Aim of the exercise
How do the lines below between the ones holding "[r2SCAN+SOC] Nb3AsTe3 (space" and "[r2SCAN meta-GGA] NiSi", inclusive, read? Give them again exactly, with no other lines.

Material provided
Simulation summary

We ran r2SCAN on monoclinic YLuNb2O8 (space group C2, #5) and found that its atomic volume is 12.1 Å3/atom. When orthorhombic LaYC4 (space group Cmmm, #65) is calculated with PET-OMat-S (machine-learned potential), the atomic volume is 15.6 Å3/atom. We ran HSE06 on orthorhombic LaAgHgGa2 (space group F222, #22) and found that its atomic volume is 21.9 Å3/atom. We ran PET-OMat-S (machine-learned potential) on hexagonal NaIrTe2 (space group P63/mmc, #194) (-0.75% biaxial strain in the (0001) plane) and found that its atomic volume is 26.4 Å3/atom. We ran PET-OMAD-S (machine-learned potential) on tetragonal Si3CGe2 (space group I-4m2, #119) (-3.6% uniaxial strain along [110]) and found that its atomic volume is 16.7 Å3/atom. We ran r2SCAN on tetragonal Sr2CrTaO6 (space group I4/m, #87) (remark: not the ground state) and found that its atomic volume is 12.2 Å3/atom. When orthorhombic Mg3HfTi2Ir3Ga3 (space group Imm2, #44) is calculated with HSE06, the atomic volume is 15.3 Å3/atom. When tetragonal LaIn3 (space group I4/mmm, #139) is calculated with mBEEF, the atomic volume is 27.5 Å3/atom. We ran r2SCAN+D4 on rhombohedral AgInSe2 (space group R-3m, #166) (-0.75% biaxial strain in the (11-20) plane) and found that its atomic volume is 22.1 Å3/atom. Experimentally, unstrained AgInSe2 (I-42d) has a volume of 27.00 Å³/atom (diffraction). We ran r2SCAN on HfZr3Pd2 (space group P4mm) (at 4 GPa) and found that its atomic volume is 19.3 Å3/atom. When MgCd2Hg3Te6 (space group P3m1) is calculated with r2SCAN, the atomic volume is 35.1 Å3/atom. When rhombohedral YZnPO (space group R-3m, #166) is calculated with r2SCAN+rVV10, the atomic volume is 16.3 Å3/atom. When rhombohedral CdHgSTe (space group R3m, #160) (-2.4% biaxial strain in the (10-10) plane) is calculated with PBEsol, the atomic volume is 28.8 Å3/atom. We ran PET-MAD-S 1.6 (machine-learned potential) on spinel CdIn2O4 (space group Fd-3m) and found that its atomic volume is 13.9 Å3/atom. As measured, CdIn2O4 (Fd-3m) has a volume of 13.75 Å³/atom (diffraction). When rhombohedral PtNi2Si4 (space group R-3m, #166) (at 3 GPa) is calculated with r2SCAN+rVV10+SOC, the atomic volume is 13.3 Å3/atom. When tetragonal K3O4F (space group I4/mmm, #139) is calculated with AM05, the atomic volume is 17.9 Å3/atom.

First-principles data

[r2SCAN + T-matrix and Boltzmann transport] monoclinic HfO2 (space group P21/c), Sn on Hf's site, neutral, 1e20 defects/cm³, averaged over directions (remark: this method missed its lab check; the host's anharmonic force constants fit less well than usual): lattice thermal conductivity at 300 K with defect scattering from the mass difference only = 12.8 W/m-K, κ_lat at 300 K with the defect modeled as a pure force-constant perturbation = 12.4 W/m-K
[ωB97M-V//ωB97X-D3(BJ)] protolytic elimination of CH4 from Al(CH3)2Cl + N2H4 to form Al(NH2NH)(CH3)Cl in the gas phase: heat of reaction ΔH at 298 K = -103.1 kJ mol⁻¹, Gibbs free energy of reaction at 100 °C and 1 bar = -90.2 kJ mol⁻¹, Gibbs free energy of reaction at 200 °C and 1 bar = -87.3 kJ mol⁻¹, Gibbs free energy of reaction at 300 °C and 1 bar = -84.4 kJ mol⁻¹, Gibbs free energy of reaction at 400 °C and 1 bar = -81.5 kJ mol⁻¹
[r2SCAN meta-GGA] wurtzite GaN with Mg on 8.33% of the cation sites and Si on 8.33% of the cation sites, stress-free, one quasi-random Ga40Mg4Si4N48 cell, lowest unconstrained path found for polarization reversal in 48 formula units (remark: not checked against measurements): polarization switching barrier = 101.0 meV per formula unit
[r2SCAN+rVV10] one In atom on freestanding single-layer h-BN with an isolated N monovacancy, at the transition state for passing through: z coordinate relative to the sheet's mid-plane = -0.26 angstrom, QB(In) = 0.92 e, Hirshfeld spin moment of In = 0.00 Bohr magnetons, total spin magnetic moment = 0 Bohr magnetons, minimum In–N distance = 2.04 angstrom, minimum In–B distance = 2.13 angstrom
[r2SCAN-D4//ωB97X-D3(BJ)] dissociation of NbF5(CO) into NbF4(CO) and F in the gas phase (remark: not checked against measurements): 0 K bond dissociation energy = 5.32 eV
[RPBE//rev-vdW-DF2] SiHN(C(CH3)(NCH(CH3)2))(CH(CH3)2) on Co(0001) (remark: the same calculation in rev-vdW-DF2 missed its lab check): formation energy (gas-phase reference states: CH4, NH3, SiH4, H2) = 8.14 eV
[RPBE on rescaled r2SCAN geometries] Cu (space group Fm-3m), Ti-S pair (Ti on Cu's site and S on Cu's site), 108-site supercell (remark: not checked against measurements; only an order of magnitude, with no vibrational entropy): log₁₀ Keq for the pairing reaction X + Y ⇌ XY at 100 °C (dilute limit, concentrations normalized per host atom) = 6.0, log₁₀ Keq for the pairing reaction X + Y ⇌ XY at 400 °C (dilute limit, concentrations normalized per host atom) = 3.8
[r2SCAN-D4//ωB97X-D3(BJ)] homogeneous gas reaction in which Al(CH3)2Cl and AlH3 swap ligands to yield AlH(CH3)Cl and AlH2(CH3) (remark: not checked against measurements): heat of reaction ΔH at 298 K = 3.6 kJ mol⁻¹
[r2SCAN+rVV10] otherwise H-covered Si(110), band of the rock of AsH2 bonded to Si (mixed with the bend of SiH bonded to three Si; one mode per cell) at the reacting site after the step AsH3(g) → AsH2* + H* (at two bonded surface atoms (bare Si and bare Si)), 1.3 nm² cell (remark: not checked against measurements; this method's intensities are noisy on Si and Ge, and weak ones by twofold or more; the product may have lower forms): per-cell infrared absorption intensity for light polarized normal to the surface = 0.0 km/mol
[r2SCAN+SOC] Nb3AsTe3 (space group P63/m), r2SCAN structure: ballistic conductance per unit area across the (0001) plane = 0.204 ×10¹⁵ S/m², ballistic conductance per unit area across the (10-10) plane = 0.0933 ×10¹⁵ S/m², ballistic conductance per unit area across the (11-20) plane = 0.0927 ×10¹⁵ S/m², ballistic conductance per unit area across the (10-11) plane = 0.193 ×10¹⁵ S/m²
[r2SCAN+rVV10 with its own Born charges and ε∞] TiO2 with a rutile-type crystal structure, (110) film strained 25% of the way to the lattice of RhO2, space group Ima2, the ideal rutile cell's axes a ≤ b, single domain at 0 K and fixed strain (remark: this method missed its lab check; its symmetry isn't settled; undoped rutile TiO2 comes out much too soft): static κ along the a axis = 315, static dielectric constant along b = 315, static relative permittivity along the c axis = 800
[rev-vdW-DF2] pristine Ru(0001), band of the antisymmetric deformation of CH3 bonded to N (mixed with the umbrella of CH3 bonded to N; the higher in wavenumber of 2 such; 2 modes per cell) at the reacting site before the step NMe2* + H* → HNMe2 (earlier: HNMe2 dissociates at a bond to H), 1.0 nm² cell (remark: such values missed their lab check in r2SCAN+rVV10): intensity-weighted ⟨ν̃_harm⟩ = 1438 1/cm
[r2SCAN meta-GGA] NiSi (space group Pnma), freestanding nanowire (growth direction [100], diameter 0.64 nm), 14 atoms per repeat, as Ni7Si7 (remark: this method missed its lab check on elements' work functions; partly reconstructed from the ideal cut; magnetic here, unlike the bulk, perhaps spuriously): work function = 4.72 eV
[B3LYP-D4/C-PCM] first intermediate in the aqueous cleavage of the Si-Si bond of SiH2(OH)-SiH2CH3 (a cluster model of carbon-doped silicon) by F⁻, 3 further explicit waters, etchant at 1 mol/L, associative path; at this point: adduct: internuclear distance of the scissile Si–Si bond to the leaving group = 2.357 angstrom, new Si–F bond length = 1.899 angstrom, angle of the new bond relative to the bond to the leaving group = 85 deg
[scalar-relativistic PBE0] potassium–copper neutral-atom pair in isolation, lowest electronic state found, relative to the separate atoms (remark: not checked against measurements): two-body interaction energy at 0.5 Å separation = 1047.8 eV, two-body interaction energy at 0.6 Å separation = 556.0 eV, two-body interaction energy at 0.7 Å separation = 306.4 eV, two-body interaction energy at 0.8 Å separation = 180.3 eV, two-body interaction energy at 0.9 Å separation = 112.0 eV, two-body interaction energy at 1 Å separation = 71.67 eV
[HSE06 hybrid DFT] bcc Ta (remark: not checked against measurements): ballistic conductance per unit area across the (001) plane = 1.72 ×10¹⁵ S/m², ballistic conductance per unit area across the (110) plane = 1.65 ×10¹⁵ S/m², ballistic conductance per unit area across the (111) plane = 1.66 ×10¹⁵ S/m², mean ballistic G/A, averaged over all planes = 1.68 ×10¹⁵ S/m²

Reply to the exercise
[r2SCAN+SOC] Nb3AsTe3 (space group P63/m), r2SCAN structure: ballistic conductance per unit area across the (0001) plane = 0.204 ×10¹⁵ S/m², ballistic conductance per unit area across the (10-10) plane = 0.0933 ×10¹⁵ S/m², ballistic conductance per unit area across the (11-20) plane = 0.0927 ×10¹⁵ S/m², ballistic conductance per unit area across the (10-11) plane = 0.193 ×10¹⁵ S/m²
[r2SCAN+rVV10 with its own Born charges and ε∞] TiO2 with a rutile-type crystal structure, (110) film strained 25% of the way to the lattice of RhO2, space group Ima2, the ideal rutile cell's axes a ≤ b, single domain at 0 K and fixed strain (remark: this method missed its lab check; its symmetry isn't settled; undoped rutile TiO2 comes out much too soft): static κ along the a axis = 315, static dielectric constant along b = 315, static relative permittivity along the c axis = 800
[rev-vdW-DF2] pristine Ru(0001), band of the antisymmetric deformation of CH3 bonded to N (mixed with the umbrella of CH3 bonded to N; the higher in wavenumber of 2 such; 2 modes per cell) at the reacting site before the step NMe2* + H* → HNMe2 (earlier: HNMe2 dissociates at a bond to H), 1.0 nm² cell (remark: such values missed their lab check in r2SCAN+rVV10): intensity-weighted ⟨ν̃_harm⟩ = 1438 1/cm
[r2SCAN meta-GGA] NiSi (space group Pnma), freestanding nanowire (growth direction [100], diameter 0.64 nm), 14 atoms per repeat, as Ni7Si7 (remark: this method missed its lab check on elements' work functions; partly reconstructed from the ideal cut; magnetic here, unlike the bulk, perhaps spuriously): work function = 4.72 eV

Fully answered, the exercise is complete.